**Aim of the exercise:**
Look through the lines below and copy each one that includes "ΔSCF".

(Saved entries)

DFT results

Formula & Symmetry & Case & Theory & Remark & Result \\
\hline
Bi2 P1 Ti6 & No. 189 & (10-10) facet, 12.5 Å thick film & AM05 & - & work function φ 3.52 eV \\
Sc2Co2Zn & Immm & - & rev-vdW-DF2 & - & density of electronic states g(E) within roughly 0.2 eV on either side of the Fermi level 0.749 states/eV per atom \\
TaMo & C2/m & (100) surface, 7.9 Å film & r2SCAN+SOC & doubtful: it includes the strain energy of another functional's geometry & γ$_{surf}$ 3.14 J/m² \\
La4BiAs2 & P21/m & neutral As interstitial, 28-atom cell & optB88-vdW & - & density of electronic states g(E) within roughly 0.4 eV on either side of the Fermi level 0.754 states/eV per atom \\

DFT results

[r2SCAN] K2B2ZrO6 (R-3m) (remark: doubtful): direction-averaged hole mass mh (harmonic mean) = 1.755 m₀
[PBE+D3(BJ)] ordered Zr0.5Ti0.5Te2 (P2/m), atomically thin sheet, 3 ML: energy of cleavage = 0.65 J m⁻²
[r²SCAN+D3(BJ)] Au2CuSn3 (Cmc21), As-for-Sn substitution (next to 4 Au and 2 Cu), 16.7% As-doped: density of electronic states g(E) within roughly 0.4 eV on either side of the Fermi level = 0.351 states/eV per atom
[PBE] ordered TaW0.5Mo1.5 (Amm2), (0 1 0) surface, 6.9 Å thick film: surface formation energy = 2.83 J m⁻²
[HSE06] Pb2SnSe3 (P-3m1), (11-20) surface, 8.6 Å thick film: conduction band minimum below the vacuum level = 3.39 eV
[PBEsol] Mn2FeNi (P4/mmm), (1 1 0) surface, 4.0 Å thick film: work function φ = 4.28 eV
[PET-OMAD-S (machine-learned potential)] SnCdTe2 (R-3m), neutral vacancy on the Te sublattice, 28-atom supercell, referenced to the pure elements: ΔEf = 1.67 eV
[MACE-MPA-0 (machine-learned potential)] CrB-type ZrNi, (1 1 0) surface, 6.3 Å thick film: surface formation energy = 1.87 J m⁻²
[PBEsol] Ti2MnOs (Fm-3m): density of electronic states g(E) within roughly 0.4 eV on either side of the Fermi level = 0.703 states/eV per atom
[r2SCAN] B20 PtAl (remark: doubtful: it includes the strain energy of another functional's geometry): formation energy per atom = -1.09 eV per atom [measured: formation enthalpy = -199.9 kJ/mol (quoted from the de Boer and Pretorius compilations)]
[HSE06] ordered Hf0.5Ti0.5O2 (P2/c), (0 0 1) surface, 10.2 Å thick film: conduction band minimum below the vacuum level = 3.34 eV
[PBEsol] Ga3AlN2P2 (P3m1): a = 3.478 Å, c lattice constant = 11.66 Å
[HSE06] Ag2GeS3 (Cmc21): calculated smallest direct gap = 1.716 eV [measured: smallest direct gap = 2.13 eV (powder, UV-vis diffuse reflectance)]
[PBE] RuCo5Ni (Cm), (010) surface, 6.3 Å film: work function φ = 4.53 eV
[PW91] B1 NaH: longitudinal wave speed cL in a polycrystal = 5.880 km/s, vt (polycrystal) = 3.695 km/s, θD from elastic constants = 501.9 K
[PBE] ordered AlAs0.5Sb0.5 (R3m), (11-20) surface, 6.3 Å thick film (remark: doubtful: the gap is so narrow that the bands may be crossed or inverted): calculated smallest direct gap = 0.081 eV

{"formula": "CaYSi4N7", "sg": "P6_3", "xc": "PBEsol ΔSCF, scaled to measurement", "est. first 4f-to-5d transition energy of Ce(III) in absorption [eV]": 2.41}
{"formula": "lithium scandate", "sg": "I4_1/amd", "xc": "HSE06", "computed smallest direct gap [eV]": 5.74}
{"formula": "LiPtAl2", "sg": "Fm-3m", "case": "(111) facet", "xc": "PBE", "E_surf [J/m²]": 1.16}
{"formula": "InP (dopant: Zn, doping density: 10^16.72/cm³, growth: 850 °C at anion share 0.9)", "xc": "VASP (PBEsol with hybrid band edges)", "remark": "in holes, at the solubility limit", "doping limit in cm⁻³ (log10)": 18.23}
{"formula": "10-µm-thick 2H-Al3GaN4 drift layer doped to 2.9 × 10¹⁶ cm⁻³", "xc": "PBEsol", "energy of formation from the binary constituents [meV atom⁻¹]": 4.5}
{"formula": "Y4Ni3Si4", "sg": "P-6m2", "xc": "r2SCAN", "computed band gap [eV]": 0.00}
{"formula": "CsSr2Pb3F11", "sg": "Cm", "case": "element: F, temperature: 800, vacancies: 0", "xc": "PET-MAD corrected by r²SCAN, by classical dynamics", "log₁₀ D*_F (800 K, perfect crystal, MD with DFT-corrected potential, value or upper limit) [cm²/s]": -4.98, "base-10 logarithm of the partial ionic conductivity of fluorine at 800 K with no defects introduced (value or upper bound) [log₁₀ of S/cm]": 0.18, "Arrhenius barrier E_act for F diffusion in the ideal crystal, by MD with a DFT-corrected force field [eV]": 0.30}
{"formula": "LaRhGe", "sg": "P21/c", "xc": "r2SCAN", "calculated density [g/cc]": 7.96, "E_coh [eV/atom]": 5.40, "electronic density of states at the Fermi level N(E_F) [per eV per atom]": 0.273}
{"formula": "AlGaAs2 (thickness 1.6 um, dopant conc. 1E+15 cm-3)", "xc": "VASP (PBE)", "V_BD [V]": 49.6, "log₁₀ of the tunnelling current density J_t at the breakdown voltage [A/cm²]": -10.1, "electron impact ionization threshold [eV]": 2.54}
{"formula": "palmierite-type strontium phosphate", "xc": "r²SCAN+U ΔSCF, scaled to measurement", "est. lowest Eu(II) 4f-to-5d transition energy in absorption [eV]": 3.30}
{"formula": "B2 LiMg", "sg": "Pm-3m", "xc": "r²SCAN+rVV10", "signed distance to the hull of all other phases (positive above) [meV atom⁻¹]": -8, "electronic density of states at the Fermi level N(E_F) [per eV per atom]": 0.39}
{"formula": "+2% strained Ir(111) at 100 Pa and 300 °C", "xc": "RPBE", "lowest energy of exchange with the subsurface layer [eV]": 0.00, "O + H activation energy E_a [eV]": 1.19, "activation barrier for OH + H [eV]": 0.42}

Simulation summary

* WGe2Ru (Fm-3m, No. 225): PBE elastic modulus C44 25.75 GPa, νH 0.409, polycrystalline longitudinal sound velocity 4.596 km s⁻¹, vt (polycrystal) 1.801 km s⁻¹, ΘD (elastic) 247.6 K
* RbScS2 (R-3m, No. 166): PET-OMAD-S (machine-learned potential) elastic modulus C44 32.77 GPa, νH 0.242, polycrystalline longitudinal sound velocity 5.223 km s⁻¹, vt (polycrystal) 3.046 km s⁻¹, ΘD (elastic) 351.2 K
* NaN3 (R-3m, No. 166): PBEsol elastic modulus C44 -0.52 GPa, G_Hill 5.88 GPa, VRH Young's modulus 16.49 GPa, νH 0.403
* hexagonal TaB2: PET-OMAD-S (machine-learned potential) elastic modulus C44 222.1 GPa, νH 0.223, polycrystalline longitudinal sound velocity 6.414 km s⁻¹, vt (polycrystal) 3.829 km s⁻¹, ΘD (elastic) 605.7 K [expt.: Debye temperature = 545 K]
* SnCu2Sb (P-6m2, No. 187): PET-OMat-S (machine-learned potential) elastic modulus C44 33.06 GPa, νH 0.346, polycrystalline longitudinal sound velocity 3.724 km s⁻¹, vt (polycrystal) 1.807 km s⁻¹, ΘD (elastic) 224.7 K
* AgCu2Sn (P-6m2): PBEsol elastic modulus C44 25.44 GPa, free-carrier plasma energy averaged over all directions 8.137 eV, in-plane Drude plasma frequency 8.274 eV, bare c-axis plasma frequency ωp,c 7.856 eV, mean ρ0 × λ over crystal directions 7.894 10⁻¹⁶ Ω m², ab-plane ρ × λ 7.830 10⁻¹⁶ Ω m²
* MgGeO2 (R-3m, No. 166): PET-OMAD-S (machine-learned potential) elastic modulus C44 108.6 GPa, νH 0.186, polycrystalline longitudinal sound velocity 7.659 km s⁻¹, vt (polycrystal) 4.759 km s⁻¹, ΘD (elastic) 697.6 K
* defect chalcopyrite HgAl2Se4 (I-4, No. 82): PET-OMAD-S (machine-learned potential) elastic modulus C44 27.91 GPa, νH 0.268, polycrystalline longitudinal sound velocity 3.391 km s⁻¹, vt (polycrystal) 1.909 km s⁻¹, ΘD (elastic) 215.4 K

DFT results

[AM05] ordered Cs0.5Rb0.5 (space group P4/mmm): N(E) within ~0.2 eV of EF = 1.037 states/eV per atom, mean Fermi speed = 4.729 10⁵ m/s
[rSCAN] ScGaGe (space group P63/mmc): N(E) within ~0.2 eV of EF = 0.494 states/eV per atom
[WC] VTi2ZrN4 (space group P2/m), +2% biaxial strain in the (010) plane: N(E) within ~0.2 eV of EF = 0.439 states/eV per atom, near-EF spin polarization = -2.35 %, largest single-site spin moment (m_max) = 0.860 μB
[r2SCAN+rVV10] MoAs2 (space group C2/m): N(E) within ~0.2 eV of EF = 0.341 states/eV per atom
[WC] Pd2Ge (space group P6_3/mmc), at 6 GPa: N(E) within ~0.2 eV of EF = 0.526 states/eV per atom
[r²SCAN] SnGe2TeS2Se3, sheet: N(E) within ~0.2 eV of EF = 0.201 states/eV per atom
[MS2] Cu (space group Fm-3m): N(E) within ~0.2 eV of EF = 0.297 states/eV per atom, mean Fermi speed = 10.96 10⁵ m/s
[optB88-vdW] GaBPSb (space group R3m): N(E) within ~0.2 eV of EF = 0.373 states/eV per atom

Computed values

Q: What does r²SCAN give for Sc2RhIr [P4/mmm]?
A: The formation energy is -1.11 eV/atom.

Task: estimate the HSE06 result for Ca3C3Te [No. 187].
Answer: calculated bandgap 1.43 eV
First-principles data

1. WZr4C5 (R-3m), fixed WTi4C5 cell: r2SCAN DOS within ~0.2 eV of EF 0.219 states/eV per atom
2. Pt3PdGe2Si2 (Pm), under uniaxial strain of +1.6% in the [100] direction, other dimensions fixed: r2SCAN+rVV10 calculated Eg 0.00 eV
3. PbFCl-type lanthanum oxide iodide (P4/nmm): PBE crystal density 5.303 g/cm^3, average nearest-neighbor distance ⟨dNN⟩ 2.770 Å, unit-cell edge length a 4.163 Å, unit-cell parameter c 10.18 Å, mean distance d_avg of the 18 nearest atoms from the I site 4.184 Å [observed: a = 4.144, c = 9.126 Å]
4. AlB2N2P (Cm): LDA (remark: without LO-TO splitting) highest optical phonon frequency at Γ 1253 cm-1
5. In2Ga2Al3P7 (I-4m2): r2SCAN formation enthalpy -0.56 eV atom⁻¹
6. Ba4PbSn5O15 (P4/mmm), biaxially strained by -1% in the (001) plane: PBE CBM effective mass 0.17 m0
7. Tl2NiAlF7 (Imma): PBE+U formation enthalpy -2.79 eV atom⁻¹
8. PbZrO2Se (P4/mmm), external pressure of 7.5 GPa: PBEsol volumetric strain -6.067 %
9. Bi2Se2Te, two-dimensional structure, under an in-plane biaxial strain of +1.6%: LDA ionisation energy 6.16 eV
10. Tl (P63/mmc), at 1.5 GPa: r2SCAN DOS within ~0.2 eV of EF 0.412 states/eV per atom, mean carrier speed at the Fermi energy 11.54 10⁵ m/s
11. Zn2CdTe3 (Cmc21): Stillinger-Weber (force field) shear modulus (VRH average) 20.19 GPa, E_VRH 53.20 GPa, νH 0.318, longitudinal wave velocity of the polycrystalline aggregate 3.626 km/s, polycrystalline shear wave velocity 1.874 km/s, Debye temperature from elastic constants 200.7 K
12. Fe4Co (R-3m), biaxially strained by -1.2% in the (0001) plane: LDA (remark: doubtful) DOS within ~0.2 eV of EF 1.571 states/eV per atom
13. Sb2S3, sheet: PBEsol (remark: without LO-TO splitting) highest optical phonon frequency at Γ 289 cm-1
14. ordered Ga0.5Al0.5Sb (P-4m2): RPBE calculated smallest direct gap 0.326 eV
15. Li2TaNbO6 (C2), biaxially strained by +1.5% in the (001) plane: PBE directionally averaged hole effective mass (harmonic mean) 1.849 m0, E_strain 3.238 meV per atom, average in-plane stress (tensile positive) 3.225 GPa
16. PbGeSi4N8 (F-43m): PBEsol static relative permittivity 14.5
17. TlIn3SbBi3 (Amm2): PBE mean atomic volume 30.9 Å^3/atom
18. cubic strontium tin oxide: PBEsol (remark: doubtful) directionally averaged hole effective mass (harmonic mean) 0.985 m0
19. alpha-gallium sesquioxide, -2.4% uniaxial deformation along [11-20]: HSE06@PBE calculated smallest direct gap 4.637 eV [observed: unstrained Ga2O3 (corundum, R-3c): smallest direct gap = 5.32 eV]
20. Rb2LiLuCl6 (R-3m): r2SCAN formation enthalpy -2.39 eV atom⁻¹
21. Rb2Mg8YLuSb8 (C2/m): revPBE directionally averaged hole effective mass (harmonic mean) 0.193 m0
22. La3AlC (Pm-3m), -3% biaxial strain in the (001) plane: PET-MAD-S 1.6 (machine-learned potential) mean atomic volume 26.5 Å^3/atom
23. barium metatitanate (I4/m): SCAN directionally averaged hole effective mass (harmonic mean) 2.237 m0
24. InAlO3 (R3): SevenNet-l3i5 (machine-learned potential) elastic stiffness constant C44 52.83 GPa, νH 0.278, longitudinal wave velocity of the polycrystalline aggregate 6.638 km/s, polycrystalline shear wave velocity 3.683 km/s, Debye temperature from elastic constants 539.8 K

DFT results

Experiment gives TlI (Pm-3m) a volume of 36.99 Å³/atom (diffraction). Calculations on TlI in Fm-3m with DFT (PBE) yield an atomic volume of 45 Å³/atom.
Calculations on a sheet of Sn3S5Se with DFT (PBEsol) yield a theoretical maximum bandgap in the neighbourhood of the Fermi energy of 1.370 eV and a theoretical energy gap between occupied and unoccupied states of 1.370 eV.
Calculations on a (010) film of Pd3P (about 7 Å thick, with Au for the outermost Pd) with DFT (PBE) yield a DOS within ~0.2 eV of E_F of 0.382 states/eV per atom.
With DFT (PBE), we obtain for monoclinic ordered In0.375Ga0.625P0.75As0.125Sb0.125 in Cm, No. 8 a mixing enthalpy with respect to Cm In8P6AsSb and Cm Ga8P6AsSb of 20.28 meV atom⁻¹.
In the lab, bulk Si (phase not stated) shows a smallest direct gap of 3.4 eV (4 K). Calculations on the (11-20) surface of R8 Si (16.5 Å film, hydrogen-capped) with HSE06 hybrid DFT yield a theoretical E_g^dir of 0.901 eV.
With MACE-MPA-0 (machine-learned potential), we obtain for S substituting for N in In4NPAs2 in P1 (1 in 4) a ΔE_sub of -1.9 eV.
Calculations on monoclinic ordered GaSe0.5S0.5 in Cm, No. 8 with r²SCAN+D3(BJ) yield an atomic volume of 23 Å³/atom.
Calculations on a sheet of rhombohedral Bi2Se3 in R-3m (1 layer) with HSE06 hybrid DFT yield a valence band maximum below the vacuum level of 6.4 eV.
With PET-OMat-S (machine-learned potential), we obtain for the (0 0 1) surface of scheelite ZrGeO4 (10.7 Å film) a surface energy σ of 0.8 J/m2.
With DFT (PBEsol), we obtain for the (11-20) surface of trigonal FeLiSSe in P3m1, No. 156 (8.8 Å film) (remark: doubtful) a workfunction of 4.2 eV.
With WC, we obtain for orthorhombic TiSiO4 in Pmc21, No. 26 (remark: doubtful: it includes the strain energy of another functional's geometry) a ΔH_f of -2.9 eV/atom.
Calculations on NaLiTa2O6 in R3 with MACE-MPA-0 (machine-learned potential) yield an atomic volume of 12 Å³/atom.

{"compound": "tetragonal TiAlIr2Co8", "space_group": "P-4m2", "method": "LDA", "computed energy band gap [eV]": 0.00}
{"compound": "monoclinic Si3CSn2", "space_group": "Cm", "system": "(010) slab, film 5.8 angstroms in thickness", "method": "PBEsol", "surface energy per unit area [J m-2]": 1.08}
{"compound": "orthorhombic ScSeCl", "space_group": "Pmmn", "system": "two-dimensional crystal, thickness of 3 layers", "method": "r²SCAN+D3(BJ)", "CBM depth below vacuum [eV]": 4.65}
{"compound": "Ru2Co5", "system": "slab model of the (0001) surface, approximately 14 Å thick, {111} in cubic notation, with iron replacing the outermost ruthenium", "method": "PBEsol", "mean nearest-neighbour (NN) spacing [Å]": 2.448, "out-of-plane distance between the outermost atoms [Å]": 11.76, "nearest-neighbour separation between a substitutional atom and the host film [Å]": 2.474}
{"compound": "hexagonal LaCo2", "space_group": "P6/mmm", "method": "HISS", "near-Fermi-level density of states (DOS, window half-width ≈ 0.4 eV) [states/eV per atom]": 0.444, "spin polarization P close to the Fermi level [%]": -23.17, "maximum atom-resolved spin moment [Bohr magnetons]": 1.890}
{"compound": "cubic RuCu3Al8", "space_group": "Pm-3m", "system": "Li_Cu, 1/6 substitution", "method": "BEEF-vdW", "energy of substitution [eV]": 1.07}
{"compound": "layered perovskite Sr2VO4", "system": "Bi_Sr, 1/10 substitution", "method": "PBEsol", "near-Fermi-level density of states (DOS, window half-width ≈ 0.4 eV) [states/eV per atom]": 0.271, "spin polarization P close to the Fermi level [%]": 71.86, "net magnetic moment of the simulation cell (spin only) [Bohr magnetons]": 5.287, "maximum atom-resolved spin moment [Bohr magnetons]": 0.862}
{"compound": "cubic IrPt3", "space_group": "Pm-3m", "system": "(311) slab, film 11.7 angstroms in thickness", "method": "HSEsol", "remark": "doubtful: it includes the strain energy of another functional's geometry", "surface energy per unit area [J m-2]": 2.44}
{"compound": "monoclinic ScInAlN3", "space_group": "C2/c", "system": "(010) slab, film 9.3 angstroms in thickness", "method": "HSE06", "computed Eg^dir [eV]": 0.690}
{"compound": "orthorhombic ScRh4Ga3", "space_group": "Pmmm", "system": "neutral C_i, 32-atom simulation cell, with respect to the elemental phases", "method": "HSE06", "remark": "doubtful: it includes the strain energy of another functional's geometry", "defect formation energy [eV]": 3.80}
{"compound": "In2AsSb", "space_group": "C2/m", "system": "(010) surface, 10.1 Å film", "method": "LDA", "remark": "doubtful: it includes the strain energy of another functional's geometry", "surface energy per unit area [J m-2]": 0.57}
{"compound": "InGa3Te3Se", "space_group": "P3m1", "system": "S substituting for Se, 1 in 4", "method": "r²SCAN+D3(BJ)", "length of lattice vector a [Å]": 4.049, "c-axis lattice parameter [Å]": 17.01, "⟨d⟩ from the doped site to its 3 NNs [Å]": 2.552, "ΔV/V (per-atom volumes) [%]": -0.622}
{"compound": "rhombohedral CoCu5Sn6", "space_group": "R-3", "system": "Mn_Cu (site 1 of 3), 1/20 substitution", "method": "HISS", "near-Fermi-level density of states (DOS, window half-width ≈ 0.4 eV) [states/eV per atom]": 0.281, "maximum atom-resolved spin moment [Bohr magnetons]": 4.095}
{"compound": "orthorhombic Ti2RuCoSi2", "space_group": "Pmn2_1", "system": "(100) slab, film 3.8 angstroms in thickness", "method": "PBEsol", "E_vac − EF [eV]": 4.14}
{"compound": "Li2SeO4", "space_group": "P4122", "method": "DD-PBE0", "computed energy band gap [eV]": 4.91}
{"compound": "HfZr2C3", "system": "slab model of the (10-10) surface, film thickness ~11 Å, {211}-oriented with respect to the parent cubic axes", "method": "v2-sregTM", "E_vac − EF [eV]": 3.63}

Calculated properties

1. Ruddlesden–Popper Sr$_4$Ti$_3$O$_{10}$, -1% biaxial strain in the (001) plane: r²SCAN+D3(BJ) mean atomic volume 12.3 Å3/atom
2. Mg$_2$ScTaO$_6$ (R3), +1.5% biaxial strain in the (0001) plane: PBEsol static dielectric constant 20.5
3. In4Al4P3As5 (Cm): r²SCAN+D3(BJ)-ATM enthalpy of formation -0.50 eV/atom
4. SrAg2Te2 (P-3m1): PET-OMat-S (machine-learned potential) (remark: doubtful: the cell is unstable against strain in DFT) elastic stiffness coefficient c$_{11}$ 64.61 GPa, elastic stiffness coefficient c$_{12}$ 33.68 GPa, elastic stiffness coefficient c$_{13}$ 28.23 GPa, elastic stiffness coefficient c$_{33}$ 62.39 GPa, elastic stiffness coefficient c$_{44}$ -9.68 GPa
5. ZrVW$_4$ (F-43m): PET-OMAD-S (machine-learned potential) (remark: without LO-TO splitting) highest optical phonon frequency at Γ 293 cm^-1
6. ordered Ag$_2$AuTa$_{0.5}$Nb$_{0.5}$S$_4$ (P-4m2): LDA computed bandgap energy 0.98 eV
7. VPd$_2$Ag (P4/mmm): BLYP enthalpy of formation -0.18 eV/atom
8. CsAlC$_2$S$_6$ (R-3): SevenNet-0 (machine-learned potential) elastic stiffness coefficient c$_{44}$ 4.78 GPa, ω$_{max}$(Γ) of the simulation cell 807.2 cm^-1, ν (Hill average) 0.343, speed of sound (longitudinal, polycrystalline) 3.685 km/s, transverse elastic wave velocity in the polycrystal 1.801 km/s, Debye temperature Θ$_D$ from the average sound velocity 206.3 K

**Reply:**
{"formula": "CaYSi4N7", "sg": "P6_3", "xc": "PBEsol ΔSCF, scaled to measurement", "est. first 4f-to-5d transition energy of Ce(III) in absorption [eV]": 2.41}
{"formula": "palmierite-type strontium phosphate", "xc": "r²SCAN+U ΔSCF, scaled to measurement", "est. lowest Eu(II) 4f-to-5d transition energy in absorption [eV]": 3.30}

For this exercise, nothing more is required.